Her parents were Russified Germans. The family of his father, Konstantin Knipper, a civil engineer, came to Russia in the early XIX century from Westphalia. When Olga was sixteen, she was taken to Moscow by her father’s sister Olga Leonardovna Knipper-Chekhova. She assigned her niece to the studio at the Art Theatre, in which she had been playing for several years. However, the study for Olga ended quickly. She fell in love with her cousin, Mikhail Chekhov, who was considered a rising star of the Moscow Art Theatre, and married him. A year and a half later, the young had a daughter Ada, and two years later they divorced.
In 1920, Olga Chekhova left Russia for Germany. In 1921, she made her debut in German cinema in the film Castle Vogeled by Friedrich Wilhelm Murnau. In 1929 she directed the film “The Joke of My Love” with Mikhail Chekhov in the title role, who also decided not to return to Soviet Russia. By the early 30s, Chekhova became a real star of German cinema. She received German citizenship in 1930. In 1936 she married Belgian industrialist Marcel Robins, but the marriage broke up two years later. Olga Chekhova focused on film work and was active until the collapse of the Third Reich.
On April 27, 1945, she was arrested by the Soviet occupation authorities and taken by plane from Berlin to Moscow. Two months later, on June 25, she was flown back to Berlin.[1]
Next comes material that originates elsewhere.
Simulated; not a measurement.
{"formula": "CsRbWS4", "space_group": "P2_1/m", "property": "orbital make-up of the electronic states", "method": {"name": "r²SCAN+rVV10, with Löwdin's projections of the states", "program": "our DFT code", "known_error": "In our tests on 61 crystals, our DFT code and VASP agreed within 0.05 eV on a centre and 1 point on a share nine times in ten, but another choice of orbitals often changes a share by 10 to 60% of itself, and typically moves a centre by 0.1 eV, or by 0.3 for an early metal's d and 0.7 for a metal's p."}, "notes": ["Our DFT code projects the states on free atoms' orbitals, made orthogonal by Löwdin's method, and our own script averages over energy, so counts and shares are approximate.", "A shell's centre is the mean energy of the middle 80% of its filled states, over all its element's atoms, and its marks are the means around their 10% and 90% points. Its count includes its share of the bonds, so a formally empty shell has one too.", "Energies are from the valence-band top, and states are counted down to −17 eV. A shell may have gaps between its marks, so its centre is a mean and needn't be a level. Weight in a distant band can pull a mark far out, and the centre too.", "The shares of the highest filled and the lowest empty state are means over any states that are degenerate with them. Those within 0.3 eV can differ, since a flatter band nearby can outweigh that state.", "The rest of the states lies in shells that aren't named, such as most elements' outer s, or in no orbital, as between the atoms. Most metals' empty p shells aren't projected on, so their neighbours' counts and shares take in part of that weight.", "The empty d shell of Cs isn't projected on, so the other atoms' shares take in part of that weight.", "These states are calculated without spin–orbit coupling, which would split Cs 5p, Rb 4p and W 5d.", "The remaining notes are on the crystal's structure and ground state.", "The gap in r²SCAN+rVV10 is typically 20 to 30% too narrow, by our tests."], "values": {"filled_shells": {"Cs 5p": {"electrons_per_atom": 6.0, "centre_eV": -7.26, "lower_mark_eV": -7.4, "upper_mark_eV": -7.1}, "Rb 4p": {"electrons_per_atom": 6.0, "centre_eV": -9.75, "lower_mark_eV": -9.9, "upper_mark_eV": -9.7}, "W 5d": {"electrons_per_atom": 4.6, "centre_eV": null, "lower_mark_eV": null, "upper_mark_eV": -2.5}, "S 3p": {"electrons_per_atom": 4.7, "centre_eV": -1.73, "lower_mark_eV": -3.2, "upper_mark_eV": -0.3}}, "shares_within_0.3_eV_of_the_valence_band_top_percent": {"S 3p": 98, "the rest": 2}, "shares_within_0.3_eV_of_the_conduction_band_bottom_percent": {"W 5d": 52, "S 3p": 37, "the rest": 11}, "shares_of_the_highest_filled_state_percent": {"S 3p": 99, "the rest": 1}, "shares_of_the_lowest_empty_state_percent": {"W 5d": 53, "S 3p": 34, "the rest": 13}}, "structure": {"cell": {"a": 6.677, "b": 7.062, "c": 10.007, "beta": 111.05}, "sites": [["Cs", "2e", 0.1163, 0.25, 0.3883], ["Rb", "2e", 0.2972, 0.25, 0.9892], ["W", "2e", 0.6596, 0.25, 0.7727], ["S", "2e", 0.8137, 0.25, 0.0086], ["S", "2e", 0.9044, 0.25, 0.674], ["S", "4f", 0.4567, -0.001, 0.7049]], "relaxed_in": "r²SCAN+rVV10", "starting_structure": "a calculated one from the Alexandria database"}, "ground_state": {"method": "r²SCAN+rVV10", "program": "our DFT code", "energy_above_hull_meV_per_atom": 5, "magnetic_order": "none"}, "notes_on_the_results": {"notes": ["Part of W 5d lies far down, among the s bands, which pull its lower mark down to −8.2 eV, and can pull its centre too, which comes out at −3.00 eV, so neither is given as a value.", "The highest energy at which Cs 5p holds most of the states is −7.12 eV, and the next band begins 3.60 eV above that. The highest energy at which Rb 4p holds most of the states is −9.57 eV, and the next band begins 2.15 eV above that."]}, "run_times": {"this_property": ["Our DFT code, r²SCAN+rVV10 single point with density of states (14 atoms, 48 k-points, 432-point k-mesh for the density of states): 20 s on 16 vCPUs (AMD EPYC)."]}}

In the first postwar years, Chekhova worked mainly in the theater. In 1949, she moved from a house in Friedrichshagen in the Soviet occupation zone to a new apartment in the western Berlin district of Charlottenburg. From 1949 to 1974, she appeared in 22 films, half of which were shot in 1950 and 1951. In 1950, she settled in Munich, which became the center of West German filmmaking. In 1952, she published the first part of selective and embellished memoirs “I do not keep silent!”, as well as a collection of articles on beauty and fashion “A woman without age”. In 1955 she founded Olga Chekhova Cosmetics in Munich with branches in Berlin and Milan. In 1973, she published a new memoir, “My clock goes differently.”
Her daughter Ada and granddaughter Vera also became famous actresses.
Olga Chekhova died at the age of 82. She was buried in Munich at Obermenzing Cemetery.